Aim of the exercise
Could the data underneath be repeated exactly, in full?

Collected material
=== Section Start ===
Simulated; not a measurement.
{"formula": "LaMg3Ni2", "space_group": "C2/m", "property": "plasma frequency and Fermi velocity", "method": {"name": "r²SCAN", "program": "The DFT code and BoltzTraP2 26.3.1", "known_error": "In our tests on 28 metals, its plasma frequencies missed the measured ones by 13% in the median and were mostly too high, most of all in the magnets Fe and FeSn, at 1.7 and 2.6 times the measured."}, "notes": ["BoltzTraP2 interpolated the bands from 15939 irreducible k-points. The sums over the Fermi surface are at 300 K, without spin–orbit coupling. The plasma frequency is Drude's, unscreened. All electrons are taken to have one mean free path λ, which isn't calculated. Correlations that make electrons heavier are left out."], "structure": {"cell": {"a": 16.327, "b": 4.009, "c": 8.594, "beta": 120.31}, "sites": [["La", "4i", 0.1385, 0, 0.1944], ["Mg", "4i", 0.0368, 0, 0.7017], ["Mg", "4i", 0.3212, 0, 0.0927], ["Mg", "4i", 0.3824, 0, 0.4898], ["Ni", "4i", 0.2075, 0, 0.7341], ["Ni", "4i", 0.4993, 0, 0.138]], "relaxed_in": "r²SCAN", "starting_structure": "a calculated one from the Alexandria database"}, "values": {"plasma_frequency_eV": 3.53, "rms_fermi_velocity_1e5_m_per_s": 4.33, "resistivity_times_mean_free_path_1e-16_ohm_m2": 18.1, "lowest_plasma_frequency_eV": 3.14, "highest_plasma_frequency_eV": 4.11, "resistivity_times_mean_free_path_along_best_axis_1e-16_ohm_m2": 13.8, "resistivity_times_mean_free_path_along_worst_axis_1e-16_ohm_m2": 22.1}, "ground_state": {"method": "r²SCAN", "program": "dft", "energy_above_hull_meV_per_atom": 80, "magnetic_order": "none"}, "notes_on_the_results": {"notes": ["The plasma frequency is 4.11 eV along b, 3.28 at 19° from the normal to the ab plane and 3.14 at 19° from a, with a root mean square of 3.53. On their own k-mesh, these sums have 0.51 states per eV and atom at the Fermi level.", "The resistivity times λ is 13.8 × 10⁻¹⁶ Ω m² along b, 20.7 at 18° from the normal to the ab plane and 22.1 at 18° from a, with a harmonic mean of 18.1."]}, "run_times": {"this_property": ["r²SCAN single point with band energies, 29 runs (12 atoms, 200 k-points): from 14 s (bands at 111 k-points) to 2.0 min (bands at 1,139 k-points) on 16 vCPUs, summing to 19 min.", "BoltzTraP2, band interpolation and Boltzmann transport, 4 runs (12 atoms, 8 bands): from 4 s (111 irreducible k-points) to 17 s (1,796 irreducible k-points) on 4 vCPUs (Intel Xeon), summing to 34 s.", "BoltzTraP2, band interpolation and Boltzmann transport, 2 runs (12 atoms, 8 bands): 83 s (5,474 irreducible k-points) and 17 min (15,939 irreducible k-points) on 32 vCPUs (Intel Xeon).", "Together these used 15 vCPU-hours."]}}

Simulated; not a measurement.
{"formula": "Cu2MgSiSe3S", "space_group": "Cm", "property": "refractive index and optical absorption", "method": {"name": "r²SCAN by independent particles, moved to HSE06's gap, without excitons, local fields, phonons or spin–orbit coupling", "program": "dft", "known_error": "In our tests on 54 crystals with direct gaps over 1.2 eV, it missed the refractive index measured below the gap by 3% on average, while Abbe numbers were about a quarter too high, and absorption near the edge was often only half the measured."}, "notes": ["The onsets share the error of HSE06's gap. In our tests on 80 compounds of Cu or Ag, HSE06 missed the measured gap by 0.35 eV on average, and was usually too narrow.", "The remaining notes are on the crystal's structure and ground state.", "r²SCAN puts Cu's and Ag's filled d levels too high, so such a compound's gap is typically 0.6 to 1.1 eV too narrow, and can close."], "values": {"refractive_index_at_long_wavelengths": 2.53, "electronic_permittivity": 6.41, "refractive_index_at_589_nm": 2.74, "refractive_index_at_589_nm_by_polarisation": {"at 10° from a": 2.68, "along b": 2.73, "nearly perpendicular to the ab plane": 2.81}, "birefringence_at_long_wavelengths": 0.102, "birefringence_at_589_nm": 0.13, "abbe_number": null, "onset_of_direct_absorption_at_1_per_μm_eV": 2.3, "onset_above_band_gap_eV": 0.08, "onset_of_direct_absorption_at_10_per_μm_eV": 3.18, "direct_absorption_at_589_nm_per_μm": 0, "efficiency_of_an_ideal_solar_cell_0.5_μm_thick_by_direct_absorption_percent": 15.4}, "structure": {"cell": {"a": 7.923, "b": 7.936, "c": 6.629, "beta": 126.17}, "sites": [["Cu", "4b", 0, 0.2356, 0], ["Mg", "2a", 0.4808, 0, 0.4737], ["Si", "2a", 0.9983, 0, 0.4827], ["Se", "2a", 0.6391, 0, 0.2251], ["Se", "4b", 0.1232, 0.2298, 0.7422], ["S", "2a", 0.0951, 0, 0.2384]], "relaxed_in": "r²SCAN", "starting_structure": "a calculated one from the Open Quantum Materials Database"}, "ground_state": {"method": "r²SCAN", "program": "dft", "energy_above_hull_meV_per_atom": 20, "magnetic_order": "none"}, "notes_on_the_results": {"notes": ["Every transition is moved up by 0.76 eV, which makes the least direct gap 2.22 eV, as in HSE06. That is also its band gap.", "The transition across r²SCAN's least direct gap, at Γ, is allowed: its Kane energy 2|p|²/m is 2.6 eV, as a mean over polarisations. That is summed over the 2 transitions within about 0.03 eV of the lowest.", "Some polarisation reaches 1 per μm at 2.26 eV, and at 2.49 eV all of them do, a spread of 0.23 eV.", "Up to 9 eV, the mean ε₂, smoothed, has peaks of 8.4 at 4.8 eV, 8.9 at 7.7 eV and 7.6 at 8.7 eV.", "The mean index rises by 0.1970 from 656 to 486 nm, for an Abbe number of 8.9, which doesn't count, since the crystal absorbs at or near those wavelengths.", "Sunlight (AM1.5G) offers 10.2 mA/cm² above the band gap of 2.22 eV, of which a film 500 nm thick on a mirror, with no reflection at its front, absorbs 8.7. With only the radiative loss of a perfect absorber with that gap, a film's efficiency would be 15.4%."]}, "run_times": {"this_property": ["HSE06 single point with band energies (8 atoms, 100 k-points, bands at 3 k-points): 95 s on 16 vCPUs (AMD EPYC).", "r²SCAN single point with independent-particle optics, 2 runs (8 atoms, 5×5×5 k-mesh): 14 s (1 k-point for the optics, 12 empty bands) and 5.3 min (33 empty bands) on 4 vCPUs (AMD EPYC).", "Together these used 47 vCPU-minutes."]}}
=== Section End ===
Written response
Simulated; not a measurement.
{"formula": "LaMg3Ni2", "space_group": "C2/m", "property": "plasma frequency and Fermi velocity", "method": {"name": "r²SCAN", "program": "The DFT code and BoltzTraP2 26.3.1", "known_error": "In our tests on 28 metals, its plasma frequencies missed the measured ones by 13% in the median and were mostly too high, most of all in the magnets Fe and FeSn, at 1.7 and 2.6 times the measured."}, "notes": ["BoltzTraP2 interpolated the bands from 15939 irreducible k-points. The sums over the Fermi surface are at 300 K, without spin–orbit coupling. The plasma frequency is Drude's, unscreened. All electrons are taken to have one mean free path λ, which isn't calculated. Correlations that make electrons heavier are left out."], "structure": {"cell": {"a": 16.327, "b": 4.009, "c": 8.594, "beta": 120.31}, "sites": [["La", "4i", 0.1385, 0, 0.1944], ["Mg", "4i", 0.0368, 0, 0.7017], ["Mg", "4i", 0.3212, 0, 0.0927], ["Mg", "4i", 0.3824, 0, 0.4898], ["Ni", "4i", 0.2075, 0, 0.7341], ["Ni", "4i", 0.4993, 0, 0.138]], "relaxed_in": "r²SCAN", "starting_structure": "a calculated one from the Alexandria database"}, "values": {"plasma_frequency_eV": 3.53, "rms_fermi_velocity_1e5_m_per_s": 4.33, "resistivity_times_mean_free_path_1e-16_ohm_m2": 18.1, "lowest_plasma_frequency_eV": 3.14, "highest_plasma_frequency_eV": 4.11, "resistivity_times_mean_free_path_along_best_axis_1e-16_ohm_m2": 13.8, "resistivity_times_mean_free_path_along_worst_axis_1e-16_ohm_m2": 22.1}, "ground_state": {"method": "r²SCAN", "program": "dft", "energy_above_hull_meV_per_atom": 80, "magnetic_order": "none"}, "notes_on_the_results": {"notes": ["The plasma frequency is 4.11 eV along b, 3.28 at 19° from the normal to the ab plane and 3.14 at 19° from a, with a root mean square of 3.53. On their own k-mesh, these sums have 0.51 states per eV and atom at the Fermi level.", "The resistivity times λ is 13.8 × 10⁻¹⁶ Ω m² along b, 20.7 at 18° from the normal to the ab plane and 22.1 at 18° from a, with a harmonic mean of 18.1."]}, "run_times": {"this_property": ["r²SCAN single point with band energies, 29 runs (12 atoms, 200 k-points): from 14 s (bands at 111 k-points) to 2.0 min (bands at 1,139 k-points) on 16 vCPUs, summing to 19 min.", "BoltzTraP2, band interpolation and Boltzmann transport, 4 runs (12 atoms, 8 bands): from 4 s (111 irreducible k-points) to 17 s (1,796 irreducible k-points) on 4 vCPUs (Intel Xeon), summing to 34 s.", "BoltzTraP2, band interpolation and Boltzmann transport, 2 runs (12 atoms, 8 bands): 83 s (5,474 irreducible k-points) and 17 min (15,939 irreducible k-points) on 32 vCPUs (Intel Xeon).", "Together these used 15 vCPU-hours."]}}

Simulated; not a measurement.
{"formula": "Cu2MgSiSe3S", "space_group": "Cm", "property": "refractive index and optical absorption", "method": {"name": "r²SCAN by independent particles, moved to HSE06's gap, without excitons, local fields, phonons or spin–orbit coupling", "program": "dft", "known_error": "In our tests on 54 crystals with direct gaps over 1.2 eV, it missed the refractive index measured below the gap by 3% on average, while Abbe numbers were about a quarter too high, and absorption near the edge was often only half the measured."}, "notes": ["The onsets share the error of HSE06's gap. In our tests on 80 compounds of Cu or Ag, HSE06 missed the measured gap by 0.35 eV on average, and was usually too narrow.", "The remaining notes are on the crystal's structure and ground state.", "r²SCAN puts Cu's and Ag's filled d levels too high, so such a compound's gap is typically 0.6 to 1.1 eV too narrow, and can close."], "values": {"refractive_index_at_long_wavelengths": 2.53, "electronic_permittivity": 6.41, "refractive_index_at_589_nm": 2.74, "refractive_index_at_589_nm_by_polarisation": {"at 10° from a": 2.68, "along b": 2.73, "nearly perpendicular to the ab plane": 2.81}, "birefringence_at_long_wavelengths": 0.102, "birefringence_at_589_nm": 0.13, "abbe_number": null, "onset_of_direct_absorption_at_1_per_μm_eV": 2.3, "onset_above_band_gap_eV": 0.08, "onset_of_direct_absorption_at_10_per_μm_eV": 3.18, "direct_absorption_at_589_nm_per_μm": 0, "efficiency_of_an_ideal_solar_cell_0.5_μm_thick_by_direct_absorption_percent": 15.4}, "structure": {"cell": {"a": 7.923, "b": 7.936, "c": 6.629, "beta": 126.17}, "sites": [["Cu", "4b", 0, 0.2356, 0], ["Mg", "2a", 0.4808, 0, 0.4737], ["Si", "2a", 0.9983, 0, 0.4827], ["Se", "2a", 0.6391, 0, 0.2251], ["Se", "4b", 0.1232, 0.2298, 0.7422], ["S", "2a", 0.0951, 0, 0.2384]], "relaxed_in": "r²SCAN", "starting_structure": "a calculated one from the Open Quantum Materials Database"}, "ground_state": {"method": "r²SCAN", "program": "dft", "energy_above_hull_meV_per_atom": 20, "magnetic_order": "none"}, "notes_on_the_results": {"notes": ["Every transition is moved up by 0.76 eV, which makes the least direct gap 2.22 eV, as in HSE06. That is also its band gap.", "The transition across r²SCAN's least direct gap, at Γ, is allowed: its Kane energy 2|p|²/m is 2.6 eV, as a mean over polarisations. That is summed over the 2 transitions within about 0.03 eV of the lowest.", "Some polarisation reaches 1 per μm at 2.26 eV, and at 2.49 eV all of them do, a spread of 0.23 eV.", "Up to 9 eV, the mean ε₂, smoothed, has peaks of 8.4 at 4.8 eV, 8.9 at 7.7 eV and 7.6 at 8.7 eV.", "The mean index rises by 0.1970 from 656 to 486 nm, for an Abbe number of 8.9, which doesn't count, since the crystal absorbs at or near those wavelengths.", "Sunlight (AM1.5G) offers 10.2 mA/cm² above the band gap of 2.22 eV, of which a film 500 nm thick on a mirror, with no reflection at its front, absorbs 8.7. With only the radiative loss of a perfect absorber with that gap, a film's efficiency would be 15.4%."]}, "run_times": {"this_property": ["HSE06 single point with band energies (8 atoms, 100 k-points, bands at 3 k-points): 95 s on 16 vCPUs (AMD EPYC).", "r²SCAN single point with independent-particle optics, 2 runs (8 atoms, 5×5×5 k-mesh): 14 s (1 k-point for the optics, 12 empty bands) and 5.3 min (33 empty bands) on 4 vCPUs (AMD EPYC).", "Together these used 47 vCPU-minutes."]}}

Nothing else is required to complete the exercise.